Members of the Wilton Land Conservation Trust also voiced their approval, saying the town would benefit from the open space that would be accessible to the public and join other properties to form a large public access conservation space.

“If a standard subdivision went in there, the damage would be irreversible,” said Donna Merrill, executive director of the land trust.

Barry Gunderson, a resident who said he is not related to the owner, said he supports the proposal because the public gets preserved land and the town gets tax revenue. “From what I read, this is the most fair deal,” he said.

Those against the proposal voiced opinions including that it does not meet the standards in the regulations for conservation subdivisions.

“There are a lot of open-ended questions that need to be answered, and that’s a reason to deny it,” said attorney Mark Kovach, who was representing a resident opposed to the proposal.

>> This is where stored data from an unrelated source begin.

DFT results

compound & space group & functional & result & experiment \\
\hline
alpha-Cd$_{3}$P$_{2}$ & P4$_{2}$/nmc & DFT-HSE06 & volume per atom 23.9 Å3/atom & Cd3P2 (Pn-3m): volume = 22.25 Å³/atom (diffraction) \\
monoclinic As$_{2}$Te$_{3}$ & - & r²SCAN+D4 & length of lattice vector a 14.699 Å; unit cell dimension b 4.021 Å; unit-cell edge length c 10.038 Å; angle β between lattice vectors a and c 94.68 degrees & a = 14.4 Å (300 K, on the paper's own axes) \\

formula; space group; case; functional; result
monoclinic Ti3NiSi4; Pm; 2.5 GPa; DFT (PBEsol); Fermi-level density of states 0.489 states/eV per atom
cubic ordered Sn0.875Ge0.125; P-43m; (110) plane strained biaxially by -0.75%; PET-OMAD-S (machine-learned potential); cell volume per atom 33 A^3/atom
tetragonal TiIrO4; I-4m2; -; revPBE; D(E) averaged from about 0.2 eV below to about 0.2 eV above EF 0.590 states/eV per atom
tetragonal MoCoAl2; P4/mmm; -; r2SCAN meta-GGA; calculated bandgap 0.0 eV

First-principles data

Task: estimate the r²SCAN+rVV10 result for a freestanding ZrO2 membrane with (010) faces and 6 cation layers, derived from the polar oIII polymorph (Pca2_1) (polar c axis, bare surfaces) (remark: not checked against measurements).
Answer: average bond length in cation layer 1 from the surface (averaged over both surfaces) 2.088 Å, average bond length in cation layer 2 from the surface (averaged over both surfaces) 2.146 Å and average bond length in cation layer 3 from the surface (averaged over both surfaces) 2.154 Å

Q: What does r²SCAN+rVV10 give for a suspended 4-cation-layer-thick membrane cut parallel to the (011) plane of polar orthorhombic HfO2 (Pmn2_1) (surfaces labeled by the direction of P in the as-cut film, nothing adsorbed, axes of the 3.4 × 5.1 × 3.8 Å cell) (remark: not checked against measurements; the film left that phase as it relaxed, and what it became depends on the search)?
A: The average bond length d_avg in cation layer 1 counted from the face on the positive side of the polarization is 2.106 Å, the average bond length d_avg in cation layer 2 counted from the face on the positive side of the polarization is 2.121 Å, the average bond length d_avg in cation layer 3 counted from the face on the positive side of the polarization is 2.121 Å and the average bond length d_avg in cation layer 4 counted from the face on the positive side of the polarization is 2.106 Å.

Q: What does r²SCAN+rVV10 give for an M-phase (P21/c) Hf0.5Zr0.5O2 (100) film with 6 layers of metal ions and vacuum on both sides (ordering: alternating Hf/Zr planes, surface substitution: O → 2 Cl, substitutions per face per cell: 1, cell area: 27 Å²) (remark: not checked against measurements)?
A: The average bond length in cation layer 1 from the surface (averaged over both surfaces) is 2.194 Å, the average bond length in cation layer 2 from the surface (averaged over both surfaces) is 2.134 Å and the average bond length in cation layer 3 from the surface (averaged over both surfaces) is 2.134 Å.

Dogan Perese and his wife, Laura, spoke against it. “The application must meet the standards for conservation zoning. They can come back with an application, but this is not it,” Perese told the commissioners. “This clustering of mega-homes right along the road doesn’t work,” said Laura Perese.

Resident Tom Storrier said the footprints of the houses planned show they would be large, more than 5,000 square feet. “That’s huge,” he said, for the amount of land they would sit on.

Other residents who spoke against the proposal included Shereen Mouvayed and Barbara Geddis, who has written numerous letters on the subject.

The next meeting of the Planning and Zoning Commission is May 14. The commission has 65 days to make a decision on the Cannon Road proposal.

This is a more extensive version of a story that appeared earlier.